Cath Murray of The Centre for Social Justice said: “No children should be placed in unregistered schools or alternative provision.”
She said that every local authority “should be required to maintain a list of all providers with whom they commission places.
“If any education provider does not meet the threshold for Ofsted inspection, the local authority should perform quality assurance and safeguarding checks – involving an initial visit in person – before they place any child with the provider.”
Government guidance issued last year says councils have a “crucial role” in identifying illegal schools and should liaise with the Department for Education and Ofsted to check a school is registered.
Local authorities that come into contact with a potential unregistered school are told to “not give the setting any impression it is acceptable to operate unregistered”.
Local authorities are said to have “overarching responsibility for safeguarding and promoting the welfare of all children . . . regardless of the types of educational setting they attend”.
However, the Freiston case has raised questions about the due diligence councils carry out over such placements.
Essex County Council told Schools Week it knew Freiston was unregistered before it sent two “exceptionally vulnerable” children there.

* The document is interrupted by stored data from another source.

# Simulated properties of BaSr2Br3Cl3, polymorph F2

The nominal charges in BaSr2Br3Cl3 are Ba +2, Sr +2, Br -1 and Cl -1. A structure search gave the polymorphs and their orderings their names. “The learned potential” is the interatomic potential of that search. Our DFT code, like VASP, is a plane-wave DFT code. These logs supplement a report on the compound, whose other calculations supply the inputs that aren't derived here.

F2-9, an ordering of polymorph F2, as relaxed in r²SCAN+rVV10 with no U, in fractional coordinates:
P21/m; a 7.941, b 4.657, c 13.792, α 90.0, β 90.3, γ 90.0
Ba 2e 0.264 0.250 0.087
Sr 2e 0.731 0.250 0.584
Sr 2e 0.232 0.750 0.743
Br 2e 0.479 0.750 0.218
Br 2e 0.965 0.750 0.125
Br 2e 0.860 0.750 0.419
Cl 2e 0.348 0.750 0.950
Cl 2e 0.867 0.750 0.699
Cl 2e 0.486 0.750 0.589
Ba has 9 Br/Cl at 3.07–3.43 Å; Sr has 9 Br/Cl at 2.93–3.42 Å.
By those neighbours, the Ba polyhedra share edges and faces with one another and form sheets; the Sr polyhedra share corners, edges and faces with one another and form sheets. All the bonds between cations and anions together form a three-dimensional network.

F2-1, one ordering of polymorph F2, as relaxed in r²SCAN+rVV10 with no U, in fractional coordinates:
P21/m; a 8.017, b 4.578, c 13.878, α 90.0, β 90.4, γ 90.0
Ba 2e 0.728 0.250 0.751
Sr 2e 0.771 0.750 0.415
Sr 2e 0.229 0.750 0.914
Br 2e 0.971 0.250 0.288
Br 2e 0.477 0.250 0.388
Br 2e 0.366 0.250 0.078
Cl 2e 0.855 0.250 0.539
Cl 2e 0.352 0.250 0.791
Cl 2e 0.988 0.250 0.912
Ba has 9 Br/Cl at 3.05–3.40 Å; Sr has 9 Br/Cl at 2.94–3.40 Å.
By those neighbours, the Ba polyhedra share faces with one another and form chains; the Sr polyhedra share edges and faces with one another and form a three-dimensional network. All the bonds between cations and anions together form a three-dimensional network.

A calculation below may use another cell or other axes, or relax the structure again.

## Charges and bonding of BaSr2Br3Cl3 in polymorph F2

Values are weighted means over 2 orderings of this polymorph, ordering F2-9 (P21/m) (71%) and ordering F2-1 (P21/m) (28%), which together stand for 99% of its weight at 300 K. Each one's share includes the orderings that it stands for, which have no DFT of their own.
It has 1 electron more than the nominal charges would give. It started from an earlier relaxed structure of charge 0, whose atoms had ended in other places. In 31 steps F fell by 1.44 eV, E0 ended at −916.0863 eV, and the largest force ended at 0.075 eV/Å. The cell's moment is 1.00 μB. The relaxation and the second sampling of k took 54 min of wall time on 60 CPU cores.

Its atoms are F 1 to 90, Si 91 to 98, Se 99 to 108 and Y 109 to 114. These are the relaxed atoms nearest to the defect, and any others that moved far or hold much spin, with the moments that VASP found in their spheres.

| Atom | From the defect (Å) | Offset x, y, z (Å) | Moved (Å) | Moment (μB) |
|---|---|---|---|---|
| Se99 (the defect's) | 0.00 | 0.00 0.00 0.00 | 0.91 | 0.52 |
| F15 | 1.72 | 1.21 −0.22 1.20 | 0.74 | 0.07 |
| F72 | 1.77 | −1.15 −0.81 1.09 | 0.96 | 0.08 |
| F5 | 1.95 | 1.46 0.82 −0.99 | 0.36 | 0.04 |
| F90 | 2.69 | −0.46 2.49 0.91 | 0.81 | 0.05 |
| F86 | 2.96 | −0.76 1.32 −2.54 | 0.05 | 0.00 |
| F68 | 3.14 | −1.35 −2.22 −1.76 | 0.02 | 0.00 |
| F73 | 3.34 | −2.84 1.71 −0.41 | 0.31 | 0.00 |
| F70 | 3.37 | −0.17 0.71 3.29 | 0.12 | 0.00 |
| F29 | 3.40 | 2.71 −1.99 −0.54 | 0.07 | 0.00 |
| F6 | 3.59 | 1.47 −1.96 −2.61 | 0.05 | 0.00 |
| F83 | 3.65 | −2.81 −0.42 −2.29 | 0.02 | 0.00 |
| F9 | 3.88 | 1.08 −3.64 0.79 | 0.17 | 0.00 |
| F89 | 3.94 | −3.40 −1.93 −0.49 | 0.02 | 0.00 |
| F13 | 4.19 | 3.71 1.93 −0.25 | 0.33 | 0.00 |
| F50 | 5.16 | −1.47 4.44 2.17 | 0.68 | 0.00 |
| F39 | 5.69 | −3.77 4.07 1.25 | 0.56 | 0.00 |

VASP's levels round the last filled one were these, in eV.

```
 spin component 1
 k-point     1 :       0.2300   -0.2300    0.2080
  band No.  band energies     occupation
    390      -2.5885      1.00000
    391      -2.5585      1.00000
    392      -2.5169      1.00000
    393      -2.3862      1.00000
    394      -1.3616      1.00000
    395      -0.4335      1.00000
    396       2.9077      0.00000
    397       2.9983      0.00000
    398       3.0158      0.00000
    399       3.0345      0.00000
    400       3.1572      0.00000
    401       3.1775      0.00000
 spin component 2
 k-point     1 :       0.2300   -0.2300    0.2080
  band No.  band energies     occupation
    389      -2.6158      1.00000
    390      -2.5316      1.00000
    391      -2.5171      1.00000
    392      -2.4638      1.00000
    393      -2.3740      1.00000
    394      -1.3161      1.00000
    395       1.3303      0.00000
    396       2.9077      0.00000
    397       2.9990      0.00000
    398       3.0160      0.00000
    399       3.0353      0.00000
    400       3.1576      0.00000
```

The mean potential at the atoms differs from the perfect cell's so that −0.041 eV is added to each, and the perfect cell's highest filled level, −2.409 eV, is taken away. The shares are from VASP's projections on the atoms.

| Spin | Band | Level (eV) | Filling | Atoms spanned | Largest shares |
|---|---|---|---|---|---|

The council spent £288,000 on the placements between January and August last year.
The authority claimed Freiston’s leaders had assured them registration was “imminent” and the council faced a “very challenging placement situation”.
A council spokesman said it was then “subsequently wrongly advised by the provider that the provision had been successful in registration and inspected”.
When notified by Ofsted in July 2018 that the school remained unregistered, Essex claimed it “instantly made plans” to move the youngsters.
Hertfordshire county council spent £131,000 sending four youngsters to Freiston, between October 2017 and August 2018. The council said it has reviewed processes to “ensure no similar situation can arise in the future”.
City of Wolverhampton Council and Rotherham Metropolitan Borough Council sent one youngster each, at a cost of £148,500 and £146,000, respectively.
Birmingham City Council and Reading Borough Council did not fully respond to our Freedom of information requests.
Patricia Hodgkinson, Albert Okoye and Clement Earle have been ordered to pay £1,000 costs for their part in running the unregistered school. They all pleaded guilty.
Ofsted’s special taskforce – which costs £1 million a year – has identified hundreds of potential illegal schools, but just three have been prosecuted.
Any independent setting offering full-time education must be registered with the government, but there is some ambiguity over what constitutes full-time education.
Ofsted last week many illegal schools had pre-prepared “drills” to evacuate children when inspectors visited.
Amanda Spielman, the chief inspector, said: “This case should serve as a warning to local authorities.” She said those that ran the school received “large amounts of public money from local authorities, which were paying for exceptionally vulnerable children to be educated in an unregistered, unsafe school”.
UPDATE (28/11/2019):
Reading Borough Council has since responded to Schools Week’s requests in full revealing local authorities dished out at least £900,000 to the illegal school.
The council sent one youngster to Freiston Hall for 35 weeks at a cost of £208,756.